### WHAT THE TASK ASKS
Everything from the first line below through the line with "## tetragonal ordered" is to be transcribed exactly, and nothing past it.

### DATA SECTION
First-principles data

crystal	symmetry	system	functional	calculated band-gap energy [eV]
Fe-Ni-Al compound FeNi₃Al₄	P4/mmm	under biaxial strain of -1.2% in the (100) plane	rev-vdW-DF2	0.00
## tetragonal ordered Mg₀.₅Zn₀.₅O (110) in P4/mmm, thickness t = 10.6 Å
PBEsol results
surface energy γ: 0.9 J m⁻²

## rhombohedral ordered Ga₀.₄In₀.₆As (112̄0) in R3m, thickness t = 6.3 Å
HSE06+D4 results
calculated E_gap: 1.0 eV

We ran r²SCAN, for the best-conducting or the mean polarisation on ZrSnTe (P4/nmm, #129) and found that its energy of the lowest-lying plasmon mode for the most conducting or the mean polarization is 17.27 eV.
We ran PBEsol, for the best-conducting or the mean polarisation on Au4GaSn3Sb (R3m, #160) (wavelength: 633, thickness: 10) and found that its energy of the lowest-lying plasmon mode for the most conducting or the mean polarization is 13.14 eV.
We ran r²SCAN, for the best-conducting or the mean polarisation on SrLaCdH (P4/nmm) (wavelength: 633, thickness: 10) and found that its energy of the lowest-lying plasmon mode for the most conducting or the mean polarization is 8.16 eV.
When Sr14C38P7 (P-3, #147) (wavelength: 633, thickness: 10) is calculated with r²SCAN+rVV10, for the best-conducting or the mean polarisation, the energy of the lowest-lying plasmon mode for the most conducting or the mean polarization is 1.80 eV.
We ran r²SCAN+rVV10, for the best-conducting or the mean polarisation on BaSb3 (C2/m, #12) (remark: above a zero of ε1 at 0.47 eV that is too damped to count) and found that its energy of the lowest-lying plasmon mode for the most conducting or the mean polarization is 12.28 eV.
When SrZn (P63/mmc, #194) is calculated with r²SCAN, for the best-conducting or the mean polarisation, the energy of the lowest-lying plasmon mode for the most conducting or the mean polarization is 8.99 eV.
We ran r²SCAN, for the best-conducting or the mean polarisation on NaBa2Cu3As3 (P-62m, #189) (wavelength: 1550, thickness: 10) and found that its energy of the lowest-lying plasmon mode for the most conducting or the mean polarization is 1.39 eV and its photon energy at which the interband ε2 reaches 1 for the best-conducting or the mean polarization is 0.31 eV.
When SrHgC4 (P6/mmm, #191) is calculated with r²SCAN+rVV10, for the best-conducting or the mean polarisation, the energy of the lowest-lying plasmon mode for the most conducting or the mean polarization is 6.61 eV.
When ZrW2B4 (Immm) (wavelength: 633, thickness: 10) is calculated with PBEsol, for the best-conducting or the mean polarisation (remark: above a zero of ε1 at 2.92 eV that is too damped to count), the energy of the lowest-lying plasmon mode for the most conducting or the mean polarization is 23.19 eV.
When LiCdGa (P63/mmc, #194) is calculated with r²SCAN, for the best-conducting or the mean polarisation, the energy of the lowest-lying plasmon mode for the most conducting or the mean polarization is 10.44 eV.
When Li3CuAl5 (P-3m1, #164) is calculated with r²SCAN, for the best-conducting or the mean polarisation, the energy of the lowest-lying plasmon mode for the most conducting or the mean polarization is 14.33 eV.
We ran r²SCAN, for the best-conducting or the mean polarisation on Li2AuAl (F-43m, #216) and found that its energy of the lowest-lying plasmon mode for the most conducting or the mean polarization is 3.26 eV.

| compound | case | method | remark | result |
|---|---|---|---|---|
| V_O near the a-SiO₂/a-InGaZnO₄ interface, model 2 | 0.5 Å into the a-SiO₂ from interface 2 | HISS | one site in one model; one charge is only metastable; includes a wider rearrangement of the stack; the same calculation in HSE06 missed its lab check | thermodynamic transition level ε(+2/+1) relative to the valence band maximum of amorphous InGaZnO₄ 3.60 eV |
| Ga vacancy with added H near the interface of amorphous Al₂O₃ on amorphous InGaZnO₄ | 2.2 Å into the a-InGaZnO₄ from interface 1 | HISS | one site in one model; a metastable level in HSE06; the passivant doesn't stay bonded at the defect; includes a wider rearrangement of the stack; its depth differs with its charge; the same calculation in HSE06 missed its lab check | thermodynamic transition level ε(+2/+1) relative to the valence band maximum of amorphous InGaZnO₄ 2.14 eV; thermodynamic transition level ε(+1/0) relative to the valence band maximum of amorphous InGaZnO₄ 2.13 eV |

a slab model of the orthorhombic Pca21 ZrO$_{2}$ (111) surface (free-standing, 5 cation layers) (polar axis c, in-plane lattice relaxed, with areas as cut, bare) was studied in r2SCAN+rVV10 (remark: not checked against measurements), where its effective coordination number in cation layer 1 (counted from the polarization's positive face) equals 5.5, its effective coordination number in cation layer 2 (counted from the polarization's positive face) equals 6.7, its effective coordination number in cation layer 3 (counted from the polarization's positive face) equals 6.6, its effective coordination number in cation layer 4 (counted from the polarization's positive face) equals 6.6 and its effective coordination number in cation layer 5 (counted from the polarization's positive face) equals 5.6. Within r2SCAN+rVV10, an m-HfO$_{2}$ ($\bar{1}$11) slab in vacuum (P21/c, 5 cation layers) (with 3 NH3 taken up on each face per 44 Å² cell) (remark: not checked against measurements) is found to have an effective coordination number in cation layer 1 (counted from the surface, mean of both faces) of 6.7, an effective coordination number in cation layer 2 (counted from the surface, mean of both faces) of 6.8 and an effective coordination number in cation layer 3 (counted from the surface, mean of both faces) of 6.7.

Q: What does hybrid DFT (HSE06) give for a tin–hydrogen defect pair (Sn_{Si}–Hᵢ) in low quartz (SiO₂) (charge 0, spin 1/2, about C1 symmetry, nucleus: O with 1 Si at 1.61 Å and 1 Sn at 1.95 Å, 1.95 Å from the atom with the most spin)?
A: The principal ¹⁷O hyperfine value (smallest in size) is -40.4 MHz, the principal ¹⁷O hyperfine value (middle in size) is -40.9 MHz, the principal ¹⁷O hyperfine value (largest in size) is -103 MHz and the core-polarization part of the isotropic ¹⁷O hyperfine coupling is 16.3 MHz.

Q: What does hybrid DFT (HSE06) give for a fluorine–hydrogen defect pair (F_{O}–Hᵢ) in alpha-Al₂O₃ (R3̄c, No. 167) (charge +1, spin 1/2, about C1 symmetry, nucleus: O with 4 Al at 1.84 to 1.99 Å and 1 H at 2.04 Å, 2.04 Å from the atom with the most spin) (remark: this charge is never the stable one)?
A: The principal ¹⁷O hyperfine value (smallest in size) is -31.9 MHz, the principal ¹⁷O hyperfine value (middle in size) is -32.0 MHz, the principal ¹⁷O hyperfine value (largest in size) is -60.3 MHz and the core-polarization part of the isotropic ¹⁷O hyperfine coupling is 6.98 MHz.

Task: estimate the hybrid DFT (HSE06) result for a substitutional tungsten impurity at the hafnium site in monoclinic HfO₂ (charge -1, spin 3/2, about C1 symmetry, nucleus: O with 3 Hf at 2.12 to 2.26 Å and 1 W at 2.22 Å, 2.22 Å from the atom with the most spin).
Answer: principal ¹⁷O hyperfine value (smallest in size) 0.12 MHz, principal ¹⁷O hyperfine value (middle in size) -4.02 MHz, principal ¹⁷O hyperfine value (largest in size) -4.89 MHz and core-polarization part of the isotropic ¹⁷O hyperfine coupling 1.13 MHz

According to rev-vdW-DF2, indium (In) in R-3m has a volume of 27 Å³ per atom. Measurements on In (I4/mmm) find a volume of 26.14 Å³/atom (diffraction).
At the PBEsol level, Sr4In2Zn6Sn3Ge5 in Fmm2 (-0.75% biaxial strain in the (001) plane) shows a volume of 22 Å³ per atom.
At the PBEsol level, SrMg6As2 in P4/mmm (at 3 GPa) shows a volume of 21 Å³ per atom.
At the CHGNet 0.3.0 (machine-learned potential) level, Ta3VMn4Co8 in Pm-3m shows a volume of 13 Å³ per atom.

[TASK] BaAl2Sn2 [P4/nmm, no. 129] (remark: doubtful): D(E) averaged from about 0.2 eV below to about 0.2 eV above EF = 0.345 states/eV per atom
[PBEsol] Ti2Co3Ga [P-3m1], (10-10) surface, 10.6 Å film: D(E) averaged from about 0.2 eV below to about 0.2 eV above EF = 0.781 states/eV per atom, spin polarisation near the Fermi level = 11.76 %, largest on-site spin moment = 0.539 μ_B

First-principles data

NbMoSi4 [Cmme]; PET-OMAD-S (machine-learned potential); volume 13.8 Å³/atom
GaAl2As3 [P3m1], with the lattice vectors of GaAl2P3; PBE; static dielectric constant 11.5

With B3LYP, we obtain for 4H-tin disulfide (+3.6% shear, axes [0001] and [1-100]) a calculated direct band gap of 2.997 eV. In experiments on unstrained SnS2 (CdI2 type (C6), P-3m1), the smallest direct gap is 2.88 eV (direct transition, optical absorption).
First-principles data

| Formula | Symmetry | Case | Functional | Result |
|---|---|---|---|---|
| Ta3Tl | P4/mmm, No. 123 | at 3 GPa | vdW-DF3-opt1 | softest optical mode frequency at q = 0 (negative if unstable) 109.2 cm-1 |
| Ti2Cr | Cmcm | - | vdW-DF3-opt1 | calculated E_gap 0.00 eV |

crystal & space group & system & method & remark & result \\
\hline
Rb2CdF2Cl2 & I4/mmm & - & r²SCAN & - & formation energy per atom -2.4 eV/atom \\
ordered In0.4Ga0.4Al0.2N & R3m, no. 160 & - & revPBE0 & - & calculated VBM–CBM gap 2.3 eV \\
In2Al2P3As & R3m & +3% biaxial strain in the (0001) plane, other dimensions held & PET-OMAD-S (machine-learned potential) & without LO-TO splitting & top zone-centre optical mode 411 cm-1 \\
YPd2CuGa2 & P-3m1, no. 164 & - & WC & - & calculated VBM–CBM gap 0.0 eV \\
Cd2HgTe3 & P-4m2, no. 115 & - & HSE & - & calculated VBM–CBM gap 0.9 eV \\
ordered Zr0.5Ti0.5ZnCuIn & P-4m2, no. 115 & - & SevenNet-0 (machine-learned potential) & doubtful: it relaxed to a cell whose proportions differ from the given one's by over 8% & formation energy per atom -0.2 eV/atom \\
BeZnTe2 & P-4m2 & - & r²SCAN & - & c-axis component of the lattice thermal conductivity tensor at 300 K 17.44 W/(m·K) \\
TiPS & P4/nmm, no. 129 & - & r²SCAN & - & DOS near EF (about ±0.2 eV) 0.463 states/eV per atom; direction-averaged Drude plasma frequency 4.247 eV; ωp (basal plane) 5.020 eV; Drude ħω_p (c-axis component) 1.928 eV; product of resistivity and electron mean free path, averaged over directions 13.66 10⁻¹⁶ Ω m²; basal-plane resistivity scaling figure of merit (ρ0λ) 10.18 10⁻¹⁶ Ω m² \\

Computed values

| Crystal | Symmetry | System | Functional | Calculated VBM–CBM gap [eV] | measured |
|---|---|---|---|---|---|
| monoclinic Sn3ZrTe4S4 | P2/m | - | HSE06+D3(BJ) | 0.0 | - |
| HfVGa | P4/nmm | (100) surface, 5.5 Å film | HISS | 0.0 | - |
| orthorhombic NiB | Pnma | - | PBEsol+DMFT | 0.0 | NiB (Cmcm): band gap 0 eV (metallic, no gap) |
| TaNiAl2 | - | (110) film, about 8 Å thick (on the ordered crystal's own axes) | hybrid DFT (HSE06) | 0.0 | - |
## Sc3AlN4 (Pm-3m), at 6 GPa
DFT-PBEsol results
remark: without LO-TO splitting
top zone-centre optical mode: 578 cm^-1

## BaVN3 (Cmcm), at 4 GPa
DFT-r2SCAN results
remark: without LO-TO splitting
top zone-centre optical mode: 1182 cm^-1

## FeNiO$_3$ (R$\bar{3}$)
DFT (LDA) results
density of states within about 0.2 eV of the Fermi energy: 0.921 states/eV per atom
spin polarisation near the Fermi level: -36.25 %
maximum site-projected spin moment: 1.402 μ_B

## Bi$_3$SbSeTe$_5$ (Cm)
r2SCAN+D4 results
volume: 34 Å³ per atom

## Ti$_4$Pt$_3$Cu (Pmmm)
DFT-HSE06 results
computed band gap: 0.0 eV

## BaPbO3 (I4/mcm), on the lattice of BaZrO3
SevenNet-l3i5+D3(BJ) (machine-learned potential) results
max. Γ phonon freq. (computed cell): 606.1 cm^-1

## Hf$_2$Zn$_3$Ga (Pmm2)
r2SCAN+SOC results
density of states within about 0.2 eV of the Fermi energy: 0.406 states/eV per atom

## CaSbO$_2$Cl (P2$_1$/m), (001) plane strained biaxially by +2%
DFT-r2SCAN results
distance from oxygen to the furthest atom in its first coordination sphere: 2.210 Å
lattice strain Δd/d$_0$ of the (001) planes: -1.372 %

## Al$_3$PSb$_2$ (I$\bar{4}$m2), (001) plane strained biaxially by -3%
DFT-r2SCAN results
lattice strain Δd/d$_0$ of the (001) planes: 2.825 %

## β-Sn (I4$_1$/amd), (110) plane strained biaxially by -2%
GFN1-xTB (tight binding) results
remark: without LO-TO splitting
top zone-centre optical mode: 211 cm^-1
observed: Sn (β-Sn, I41/amd): highest zone-centre phonon = 126.6 cm⁻¹ (Γ5 mode, zero-pressure value of fit to pressure data, Raman spectroscopy)

## MgZn$_2$O$_3$ (P3m1), (0001) in-plane biaxial strain of +3%, no out-of-plane cell relaxation
DFT-r2SCAN results
strain energy: 20.80 meV/atom
mean in-plane stress (negative in compression): 8.959 GPa

## BeCd$_3$Te$_4$ (I$\bar{4}$2m)
DFT-HSE06 results
ΔE$_f$: -0.5 eV per atom

## Ga$_5$PAs$_4$ (I$\bar{4}$m2), (001) plane strained biaxially by +1.6%
DFT-r2SCAN results
min. optical phonon freq. at Γ (imag. as negative): 65.63 cm^-1

## COS (R3m), at 3 GPa
rVV10 results
computed direct gap E$_g$,dir: 4.178 eV

## MgPtPd$_2$ (P4/mmm)
vdW-DF-cx results
volume: 15 Å³ per atom

## ScSbNi$_2$O$_6$ (R3), (11$\bar{2}$0) plane strained biaxially by -0.5%
DFT-HSE06 results
remark: not the ground state
magnetic moment per atom: 0.4 μB per atom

Calculated properties

K3Ac3PaS8 [R-3m] / r2SCAN+rVV10 / E<sub>f</sub> -2.1 eV per atom
CoOs2F12 [P-1] / r2SCAN+U+rVV10 / E<sub>f</sub> -2.1 eV per atom
LiTlO (lithium thallium oxide) [R-3m, #166] / r2SCAN+rVV10 / E<sub>f</sub> -1.3 eV per atom
Li-Hg-Bi compound LiHgBi [F-43m, #216] / r2SCAN+rVV10 / E<sub>f</sub> -0.3 eV per atom
CsMn<sub>2</sub>PdBr<sub>8</sub> (cesium manganese palladium bromide) [P-1, #2] / r2SCAN+U+rVV10 / E<sub>f</sub> -1.0 eV per atom
ZnInF5·7H2O [P-1] / r2SCAN+rVV10 / E<sub>f</sub> -1.5 eV per atom
Ru-Zn-Al compound Ru<sub>3</sub>ZnAl<sub>4</sub> [P4/mmm, #123] / r2SCAN / E<sub>f</sub> -0.6 eV per atom
K<sub>3</sub>Cd<sub>2</sub>Cl<sub>7</sub> (potassium cadmium chloride) [I4/mmm, #139] / r2SCAN+rVV10 / E<sub>f</sub> -1.9 eV per atom
double perovskite Ca<sub>2</sub>LaNbO<sub>6</sub> / r2SCAN / E<sub>f</sub> -3.3 eV per atom
monoclinic AgMnF₅ [C2/c] / r2SCAN+U / E<sub>f</sub> -2.2 eV per atom
Na<sub>2</sub>Cr<sub>2</sub>TaSe<sub>6</sub> (sodium chromium tantalum selenide) [C2/m, #12] / r2SCAN / E<sub>f</sub> -1.0 eV per atom
CoIr5Al4 [P4/mmm] / r2SCAN / E<sub>f</sub> -0.8 eV per atom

MnF₄ (manganese tetrafluoride) [P2₁/c, no. 14] by r2SCAN+U+rVV10 and HSE06 → frequency of the most intense IR-active phonon 525 cm^-1, intensity of the strongest IR band 247 km/mol, total infrared absorption intensity 1618 km/mol, largest ωLO among the polar modes 802 cm^-1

DFT (PBEsol) gives La<sub>4</sub>CoRh<sub>5</sub>Sn<sub>4</sub> (No. 6) an average first-shell bond length around the La site of 3.128 Å.
r2SCAN meta-GGA predicts that La<sub>3</sub>AsS (No. 11) has an average first-shell bond length around the La site of 3.028 Å.
r2SCAN meta-GGA gives La4SiO8 (C2/m) an average first-shell bond length around the La site of 2.473 Å.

First-principles data

Compound	Symmetry	System	Theory	Remark	Ballistic conductance divided by width (G_b/W) [G₀/nm]	Ballistic Landauer conductance per cross-sectional area G/A [×10¹⁵ S/m²]	Area-normalized ballistic conductance relative to bulk	Ratio of electrical conductivity to that of the bulk for a common constant relaxation time
Rh	Fm-3m	free-standing (110) nanofilm (thickness 0.94 nm), 7-monolayer film, J ∥ [001], 300 K	PBEsol on rescaled r2SCAN geometries	not checked against measurements; functionals differ widely on its moments	19.1	1.58	0.661	0.396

DFT results

compound; symmetry; system; functional; remark; result; measured
molybdenum diarsenide; C2/m; [001] axis strained uniaxially by +3%; DFT-HSE06; -; volume per atom 16.8 Å³ per atom; unstrained MoAs2 (C2): volume = 16.77 Å³/atom (diffraction)
Ge3SeTe2; P3m1; +2.4% biaxial strain in the (0001) plane; DFT-HSE06; without LO-TO splitting; highest optical phonon frequency at Γ 184 cm-1; -
tellurium disulfide; R-3m; (0001)-plane biaxial strain: -3%, cell clamped out of plane; r2SCAN+D3(BJ); -; softest optical mode frequency at q = 0 (negative if unstable) 76.85 cm-1; -
Ca3WO6; C2/m; +1.5% uniaxial strain along [100]; DFT-r2SCAN; -; volume per atom 13.2 Å³ per atom; unstrained Ca3WO6 (P21/c): volume = 12.91 Å³/atom (diffraction)
dinickel boride; I4/mcm; -; DFT-PBEsol; -; volume per atom 8.5 Å³ per atom; volume = 8.82 Å³/atom (diffraction)
ordered Hf0.5Zr0.25Ti0.25Se2; C2/m; -; r2SCAN+rVV10; -; volume per atom 24.6 Å³ per atom; -
W2CuCS2; P3m1; -; TPSS; -; volume per atom 14.4 Å³ per atom; -
AgSb; I41/amd; -; DFT-HSE06; -; calculated VBM–CBM gap 0.00 eV; -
compound	symmetry	theory	result
CdH2Se2O8	#14	r²SCAN	average Bader volume of Cd 14.3 Å3; average Bader volume of H 1.6 Å3; average Bader volume of Se 8.3 Å3; average Bader volume of O 17.0 Å3
Nb3I7Cl	P3m1	r2SCAN+rVV10	average Bader volume of Nb 15.5 Å3; average Bader volume of I 38.7 Å3; average Bader volume of Cl 24.3 Å3
RhCoAc2O6	#14	r2SCAN+U	average Bader volume of Co 8.3 Å3; average Bader volume of Rh 10.6 Å3; average Bader volume of Ac 20.0 Å3; average Bader volume of O 11.7 Å3
AgPrSb2	#129	r2SCAN+rVV10	average Bader volume of Pr 21.6 Å3; average Bader volume of Ag 20.1 Å3; average Bader volume of Sb 30.6 Å3
Mn6Si2B	#189	r²SCAN	average Bader volume of Mn 11.1 Å3; average Bader volume of Si 15.2 Å3; average Bader volume of B 10.4 Å3
RhAs2	Pnnm	r²SCAN	average Bader volume of Rh 16.3 Å3; average Bader volume of As 18.2 Å3
AgTeSe	#1	r2SCAN+rVV10	average Bader volume of Ag 25.1 Å3; average Bader volume of Te 33.0 Å3; average Bader volume of Se 30.4 Å3
Sn2Sr5	#15	r²SCAN	average Bader volume of Sr 27.5 Å3; average Bader volume of Sn 70.9 Å3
Computed values

crystal & symmetry & theory & mean distance from V to its nearest neighbour [Å] & mean distance from Ta to its nearest neighbour [Å] \\
\hline
TaVP$_{2}$O$_{10}$ & No. 8 & PBEsol & 1.564 & 1.725 \\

Calculated properties

Task: estimate the PBEsol result for Si: the Si(001) surface with 3 Cl added and 2 Si removed, structure f3aed0.
Answer: relative energy (starting structure = 0) 0.22 eV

Computed values

Calculations on pyrite-type CdSe2 with HSE06 yield a calculated energy gap of 1.50 eV.
Calculations on a neutral titanium vacancy (V_Ti) in Ge2 Si13 Ti33 [F222] with r²SCAN yield a total magnetic moment change ΔM upon vacancy formation of 0.26 μ_B.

{"formula": "Ir(111) with 25% of its top-layer atoms replaced by Pt", "xc": "r2SCAN+rVV10", "remark": "the added element's arrangement is assumed", "d-band center of surface-layer Ir relative to the Fermi level [eV]": -2.26, "d-band center of surface-layer Pt relative to the Fermi level [eV]": -2.96}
Computed values

non-crystalline InGaZnO4 carrying 6.9 OH per nm² of surface, intact adsorbed SiMe3(NMe2), adsorption density 0.86 nm⁻² by r2SCAN on r2SCAN+rVV10 geometries (remark: one small patch, and a learned potential made the glass; the surface is metastable, as it has a lower form) => vacuum level (VL) shift due to the adsorbate, referenced to the adsorbate-free surface -0.32 eV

### EXERCISE OUTPUT
First-principles data

crystal	symmetry	system	functional	calculated band-gap energy [eV]
Fe-Ni-Al compound FeNi₃Al₄	P4/mmm	under biaxial strain of -1.2% in the (100) plane	rev-vdW-DF2	0.00
## tetragonal ordered Mg₀.₅Zn₀.₅O (110) in P4/mmm, thickness t = 10.6 Å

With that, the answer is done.